Update:
I found a tag 'base' used in the page that I failed to run jQuery in. If the website contains that tag the jsdom would not work. Though I don't know why.
<base href="http://bbs.18183.com/" />
To verify this I created a brand-new HTML file and put a inside, the jsdom then fails.
I am currently playing with Node.js, and after reading How to Scrape Web Pages with Node.js and jQuery I decide to create one for me.
So I installed express, jsdom and a lot of stuff and found it's really convenient to scrape web pages. But later I found a weird situation that some particular page cannot be scraped, instead it prompts an error as followed:
var title = $('title').text();
^
TypeError: undefined is not a function
at H:\animalwar\personal\node\getter\app.js:82:23
at exports.env.exports.jsdom.env.scriptComplete (H:\animalwar\personal\node\
getter\node_modules\jsdom\lib\jsdom.js:207:39)
at process.startup.processNextTick.process._tickCallback (node.js:244:9)
Here is my code:
request({
url:'http://bbs.18183.com/'},
function (err, response, body) {
if(err && response.statusCode !== 200){
console.log('Connection Failure! Fuck GFW');
res.end('Connection Failure! Fuck GFW');
return;
}
jsdom.env({
html: body,
scripts: ['jquery.js']
}, function(err, window){
//Use jQuery just as in a regular HTML page
var $ = window.jQuery;
var title = $('title').text();
console.log('SUCCESSFULLY GOT: ', title );
res.end(title);
}
);
});
The website "http://bbs.18183.com/" is not working in this case but many other websites are working. For example, changed it to "http://www.18183.com/", it's working.
I guess it's due to some conflict of the definition of "$" but later I realized that with jsdom.env the page is just a DOM tree. Even though I changed $ to other names it still doesn't work.
Does anyone know anything about this?
I see what is happening here. This isn't quite a bug, but I can see where it's unexpected. Here's what's happening:
scripts: ['jquery.js'] translates into "insert a <script src="jquery.js">". When jsdom sees <script src="jquery.js">, it tries to load jquery.js relative to the current document's URL.
In documents without a <base> tag, when you load them explicitly with HTML fragment strings instead of via URLs, the document URL gets set to the file:// URL corresponding to your current script. And I bet jquery.js is right next to your current script, so that works great: <script src="jquery.js"> resolves just fine.

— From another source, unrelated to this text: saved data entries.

# The electronic structure of BaSrV3PbO9, state by state (part 2 of 2)

The nominal charges in BaSrV3PbO9 are Ba +2, Sr +2, V +4, Pb +2 and O -2. A search with a learned interatomic potential found its low states, of which a few were chosen to stand for the rest. The states were relaxed in DFT (VASP 6.6.1, r²SCAN+rVV10, PAW, a cutoff of 600 eV, no spin-orbit coupling and no U), keeping their symmetry. They were picked by the potential's energies, as the lowest states of the close polymorphs and of some unlike ones, with samples of the orderings, so some low states are left out. The relaxations used a coarser k-mesh than the final energies and bands. Spins started parallel, so other magnetic orders weren't tried here. A structure is given by its space group, its conventional cell in Å and degrees, and one atom of each site, with its Wyckoff position and fractional coordinates. Wave vectors and meshes refer to the primitive cell that was calculated, which isn't always the one printed. An atom's neighbours are those within 1.2 times the distance of its nearest, with each distance scaled by the two atoms' covalent radii, and any within the sum of those radii.

F1-848, an ordering of polymorph F1, has 60 atoms in the cell that was calculated.
Its relaxation, from the learned potential's structure, with the volume in Å³/atom, the pressure in GPa, the largest force in eV/Å and the energy in meV/atom above the last step's:
11.529 +1.38 0.296 +0.75
11.529 +1.38 0.296 +0.75
11.590 +0.69 0.789 +3.79
11.664 -0.83 0.237 +0.97
11.636 -0.44 0.126 +0.31
11.614 -0.10 0.084 +0.21
11.606 0.00 0.013 +0.18
11.606 +0.40 0.214 +0.32
11.612 +0.70 0.693 +3.54
11.606 +0.07 0.014 +0.18
11.610 -0.03 0.063 +0.19
11.617 +0.20 0.222 +0.56
11.614 +0.24 0.180 +0.34
11.614 -0.08 0.080 +0.19
11.612 +0.46 0.879 +5.15
11.609 +0.03 0.097 +0.29
11.610 0.00 0.017 +0.17
11.610 +0.32 0.237 +0.34
11.613 +0.67 0.642 +3.18
11.610 +0.29 0.219 +0.47
11.613 +0.61 0.618 +2.74
11.640 +0.14 0.593 +2.84
11.640 -0.17 0.128 +0.19
11.643 -0.12 0.151 +0.27
11.630 0.00 0.036 +0.03
11.631 +0.01 0.022 0.00
Relaxed:
P4mm; a 5.487, b 5.487, c 23.181, α 90.0, β 90.0, γ 90.0
Ba 1a 0.000 0.000 0.249
Ba 1b 0.500 0.500 0.416
Ba 1b 0.500 0.500 0.585
Ba 1b 0.500 0.500 0.754
Sr 1b 0.500 0.500 0.083
Sr 1b 0.500 0.500 0.919
Sr 1b 0.500 0.500 0.249
Sr 1a 0.000 0.000 0.919
V 2c 0.500 0.000 0.165
V 2c 0.500 0.000 0.332
V 2c 0.500 0.000 0.500
V 2c 0.500 0.000 0.669
V 2c 0.500 0.000 0.837
V 2c 0.500 0.000 0.001
Pb 1a 0.000 0.000 0.418
Pb 1a 0.000 0.000 0.585
Pb 1a 0.000 0.000 0.752
Pb 1a 0.000 0.000 0.082
O 4d 0.746 0.254 0.165
O 2c 0.500 0.000 0.083
O 4d 0.748 0.252 0.331
O 2c 0.500 0.000 0.248
O 4d 0.753 0.247 0.500
O 2c 0.500 0.000 0.416
O 4d 0.753 0.247 0.669
O 2c 0.500 0.000 0.585
O 4d 0.751 0.249 0.839
O 2c 0.500 0.000 0.754
O 4d 0.749 0.251 0.000
O 2c 0.500 0.000 0.919
Ba has 12 O at 2.74–2.77 Å; Sr has 12 O at 2.68–2.74 Å; V has 6 O at 1.88–1.97 Å; Pb has 12 O at 2.71–2.80 Å.
By those neighbours, the Ba polyhedra share corners and faces with one another and form sheets; the Sr polyhedra share corners and faces with one another and form sheets; the V polyhedra share corners with one another and form a three-dimensional network; the Pb polyhedra share corners and faces with one another and form sheets. All the bonds between cations and anions together form a three-dimensional network.

F1-848, relaxed in DFT, seen along a (left) and along b (right), with its conventional cell outlined. Polyhedra are drawn round V, and the bonds of Ba and Sr are left out.

Volume 11.63 Å³/atom. Energy +1.6 meV/atom above DFT's lowest, where the learned potential had +5.2 above its own lowest of these.
On the final k-mesh, 6×6×2, the largest force is 0.023 eV/Å.
It is a metal, with 0.299 states per eV and atom at the Fermi level (0.294 up and 0.004 down), whose weight in the atoms' spheres is 78% V d and 20% O p.
The net moment's size is 12.00 μB for the 60 atoms, with O -0.06 to -0.01 and V 0.90 to 1.09 in the atoms' spheres.
The relaxation and the bands in r²SCAN+rVV10 took 18416 s on 60 CPU cores (Intel(R) Xeon(R) Processor), not counting earlier runs of it.
The density of states per eV and atom, smeared by 0.1 eV, against the energy in eV from the Fermi level. An orbital's share counts only what lies in the atoms' spheres. Energies with no states are left out. Columns: total, O p, V d, Pb p, up, down.
-7.2: 0.04 0.02 0.00 0.00 0.03 0.01
-7.0: 0.23 0.13 0.02 0.00 0.16 0.08
-6.8: 0.51 0.28 0.07 0.00 0.28 0.23
-6.6: 0.65 0.34 0.10 0.00 0.35 0.29
-6.4: 0.78 0.40 0.13 0.01 0.41 0.37
-6.2: 0.90 0.46 0.15 0.01 0.46 0.44
-6.0: 0.79 0.41 0.11 0.01 0.37 0.42
-5.8: 0.74 0.39 0.09 0.01 0.37 0.37
-5.6: 0.83 0.45 0.10 0.01 0.43 0.41
-5.4: 0.91 0.50 0.09 0.01 0.47 0.44
-5.2: 0.95 0.53 0.08 0.00 0.47 0.48
-5.0: 0.82 0.46 0.07 0.00 0.40 0.42
-4.8: 0.65 0.36 0.06 0.00 0.32 0.33
-4.6: 0.54 0.29 0.06 0.00 0.26 0.27
-4.4: 0.55 0.30 0.06 0.00 0.29 0.27
-4.2: 0.55 0.31 0.05 0.00 0.23 0.32
-4.0: 0.49 0.30 0.04 0.00 0.21 0.28
-3.8: 0.52 0.32 0.03 0.00 0.24 0.28
-3.6: 0.61 0.39 0.03 0.00 0.30 0.31
-3.4: 0.80 0.53 0.03 0.00 0.38 0.42
-3.2: 1.03 0.71 0.04 0.00 0.50 0.53
-3.0: 1.06 0.74 0.04 0.00 0.52 0.54
-2.8: 0.91 0.64 0.03 0.00 0.46 0.45
-2.6: 0.79 0.56 0.02 0.00 0.40 0.40
-2.4: 0.65 0.46 0.01 0.00 0.31 0.34
-2.2: 0.50 0.37 0.01 0.00 0.26 0.24
-2.0: 0.16 0.12 0.00 0.00 0.10 0.06
-1.8: 0.02 0.01 0.00 0.00 0.01 0.01
-1.6: 0.01 0.00 0.01 0.00 0.01 0.00
-1.4: 0.03 0.00 0.02 0.00 0.03 0.00
-1.2: 0.09 0.01 0.06 0.00 0.09 0.00
-1.0: 0.08 0.01 0.06 0.00 0.08 0.00
-0.8: 0.15 0.02 0.10 0.00 0.15 0.00
-0.6: 0.12 0.02 0.08 0.00 0.12 0.00
-0.4: 0.20 0.03 0.14 0.00 0.20 0.00
-0.2: 0.24 0.04 0.16 0.00 0.24 0.00
0.0: 0.28 0.05 0.19 0.00 0.28 0.00
0.2: 0.45 0.08 0.31 0.00 0.43 0.02
0.4: 0.72 0.12 0.50 0.00 0.62 0.09
0.6: 0.60 0.09 0.43 0.00 0.49 0.11
0.8: 0.40 0.05 0.29 0.00 0.24 0.16
1.0: 0.18 0.02 0.13 0.00 0.04 0.14
1.2: 0.28 0.03 0.21 0.00 0.02 0.26
1.4: 0.25 0.02 0.19 0.00 0.05 0.20
1.6: 0.49 0.05 0.37 0.00 0.11 0.38
1.8: 0.60 0.07 0.46 0.00 0.08 0.52
2.0: 0.75 0.08 0.57 0.00 0.10 0.65
2.2: 0.59 0.05 0.46 0.00 0.13 0.46
2.4: 0.39 0.04 0.30 0.00 0.13 0.26
2.6: 0.23 0.02 0.18 0.00 0.10 0.13
2.8: 0.20 0.02 0.15 0.00 0.06 0.14
3.0: 0.24 0.03 0.18 0.00 0.09 0.15
3.2: 0.16 0.02 0.11 0.00 0.10 0.06
3.4: 0.17 0.03 0.10 0.01 0.07 0.10
3.6: 0.29 0.05 0.17 0.02 0.16 0.14
3.8: 0.28 0.04 0.10 0.05 0.15 0.12
4.0: 0.44 0.08 0.16 0.09 0.23 0.22
4.2: 0.48 0.09 0.12 0.12 0.22 0.26
4.4: 0.52 0.10 0.15 0.11 0.26 0.26
4.6: 0.46 0.10 0.15 0.09 0.24 0.22
4.8: 0.37 0.08 0.10 0.07 0.18 0.20
5.0: 0.45 0.10 0.16 0.07 0.19 0.25
5.2: 0.37 0.08 0.11 0.08 0.20 0.17
5.4: 0.27 0.06 0.10 0.03 0.12 0.15
5.6: 0.26 0.05 0.08 0.02 0.10 0.16
5.8: 0.21 0.04 0.05 0.01 0.07 0.14

Density of states of F1-848, smeared by 0.1 eV. It is a metal. No bands along a path were calculated for this cell of 60 atoms.

F1-876, an ordering of polymorph F1, has 60 atoms in the cell that was calculated.
Its relaxation, from the learned potential's structure, with the volume in Å³/atom, the pressure in GPa, the largest force in eV/Å and the energy in meV/atom above the last step's:
11.529 +1.70 0.098 +0.83
11.529 +1.70 0.098 +0.83
11.624 +0.23 0.272 +0.52
11.767 -1.63 0.719 +5.24
11.697 -1.11 0.264 +1.17
11.627 -0.05 0.065 +0.05
11.627 +0.01 0.029 0.00
Relaxed:
P4mm; a 5.490, b 5.490, c 23.148, α 90.0, β 90.0, γ 90.0
Ba 1a 0.000 0.000 0.084
Ba 1b 0.500 0.500 0.085
Ba 1b 0.500 0.500 0.915
Ba 1b 0.500 0.500 0.748
Sr 1a 0.000 0.000 0.252
Sr 1a 0.000 0.000 0.915
Sr 1a 0.000 0.000 0.749
Sr 1a 0.000 0.000 0.417
V 2c 0.000 0.500 0.170
V 2c 0.000 0.500 0.999
V 2c 0.000 0.500 0.832
V 2c 0.000 0.500 0.665
V 2c 0.000 0.500 0.499
V 2c 0.000 0.500 0.334
Pb 1a 0.000 0.000 0.583
Pb 1b 0.500 0.500 0.252
Pb 1b 0.500 0.500 0.581
Pb 1b 0.500 0.500 0.416
O 4d 0.751 0.751 0.171
O 2c 0.000 0.500 0.252
O 4d 0.752 0.752 0.998
O 2c 0.000 0.500 0.085
O 4d 0.755 0.755 0.832
O 2c 0.000 0.500 0.915
O 4d 0.753 0.753 0.665
O 2c 0.000 0.500 0.748
O 4d 0.751 0.751 0.498
O 2c 0.000 0.500 0.582
O 4d 0.752 0.752 0.334
O 2c 0.000 0.500 0.416
Ba has 12 O at 2.74–2.80 Å; Sr has 12 O at 2.70–2.74 Å; V has 6 O at 1.90–1.99 Å; Pb has 12 O at 2.69–2.76 Å.
By those neighbours, the Ba polyhedra share corners and faces with one another and form sheets; the Sr polyhedra share corners and faces with one another and form sheets; the V polyhedra share corners with one another and form a three-dimensional network; the Pb polyhedra share corners and faces with one another and form sheets. All the bonds between cations and anions together form a three-dimensional network.

F1-876, relaxed in DFT, seen along a (left) and along b (right), with its conventional cell outlined. Polyhedra are drawn round V, and the bonds of Ba and Sr are left out.

Volume 11.63 Å³/atom. Energy +2.4 meV/atom above DFT's lowest, where the learned potential had +5.3 above its own lowest of these.
On the final k-mesh, 6×6×2, the largest force is 0.048 eV/Å.
It is a metal, with 0.298 states per eV and atom at the Fermi level (0.294 up and 0.004 down), whose weight in the atoms' spheres is 78% V d and 20% O p.
The net moment's size is 12.00 μB for the 60 atoms, with O -0.05 to -0.01 and V 0.90 to 1.02 in the atoms' spheres.
The relaxation and the bands in r²SCAN+rVV10 took 212.25 CPU core-hours.
The density of states per eV and atom, smeared by 0.1 eV, against the energy in eV from the Fermi level. An orbital's share counts only what lies in the atoms' spheres. Energies with no states are left out. Columns: total, O p, V d, Pb p, up, down.
-7.2: 0.04 0.02 0.00 0.00 0.03 0.01
-7.0: 0.25 0.14 0.03 0.00 0.18 0.08
-6.8: 0.56 0.30 0.07 0.00 0.31 0.25
-6.6: 0.70 0.37 0.11 0.01 0.37 0.33
-6.4: 0.79 0.41 0.14 0.01 0.41 0.38
-6.2: 0.77 0.40 0.13 0.01 0.36 0.40
-6.0: 0.70 0.36 0.10 0.01 0.34 0.35
-5.8: 0.77 0.41 0.09 0.01 0.40 0.37
-5.6: 0.84 0.46 0.10 0.01 0.42 0.42
-5.4: 0.85 0.47 0.08 0.01 0.44 0.41
-5.2: 0.97 0.54 0.08 0.00 0.50 0.47
-5.0: 0.90 0.50 0.08 0.00 0.45 0.45
-4.8: 0.70 0.38 0.07 0.00 0.34 0.36
-4.6: 0.56 0.30 0.06 0.00 0.27 0.29
-4.4: 0.56 0.31 0.06 0.00 0.26 0.30
-4.2: 0.52 0.30 0.05 0.00 0.23 0.29
-4.0: 0.49 0.29 0.04 0.00 0.22 0.27
-3.8: 0.49 0.31 0.03 0.00 0.23 0.26
-3.6: 0.60 0.38 0.03 0.00 0.29 0.31
-3.4: 0.75 0.50 0.03 0.00 0.36 0.40
-3.2: 1.08 0.74 0.04 0.00 0.51 0.56
-3.0: 1.11 0.78 0.04 0.00 0.54 0.56
-2.8: 0.91 0.64 0.03 0.00 0.46 0.45
-2.6: 0.77 0.54 0.02 0.00 0.39 0.38
-2.4: 0.61 0.44 0.01 0.00 0.30 0.32
-2.2: 0.53 0.39 0.01 0.00 0.27 0.26
-2.0: 0.17 0.13 0.00 0.00 0.11 0.06
-1.8: 0.02 0.01 0.00 0.00 0.01 0.01
-1.6: 0.01 0.00 0.01 0.00 0.01 0.00
-1.4: 0.03 0.00 0.02 0.00 0.03 0.00
-1.2: 0.09 0.01 0.06 0.00 0.09 0.00
-1.0: 0.08 0.01 0.06 0.00 0.08 0.00
-0.8: 0.14 0.02 0.10 0.00 0.14 0.00
-0.6: 0.12 0.02 0.08 0.00 0.12 0.00
-0.4: 0.20 0.03 0.13 0.00 0.20 0.00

But in documents with a <base> tag, the document's URL gets set to that base. So <script src="jquery.js"> in this case translates to loading <base href="http://localhost/jquery.js">, and I bet you don't have a jquery.js available on a server running on localhost port 80. So this fails.
The fix is to be more explicit. I'd suggest something like
var path = require("path");
jsdom.env({
html: myHTML,
scripts: [path.resolve(__dirname, "jquery.js")],
done: function (errors, window) {
}
});
Note that if you checked your errors variable, you probably would have seen an error that gave you a clue. You don't seem to have any such error handling code.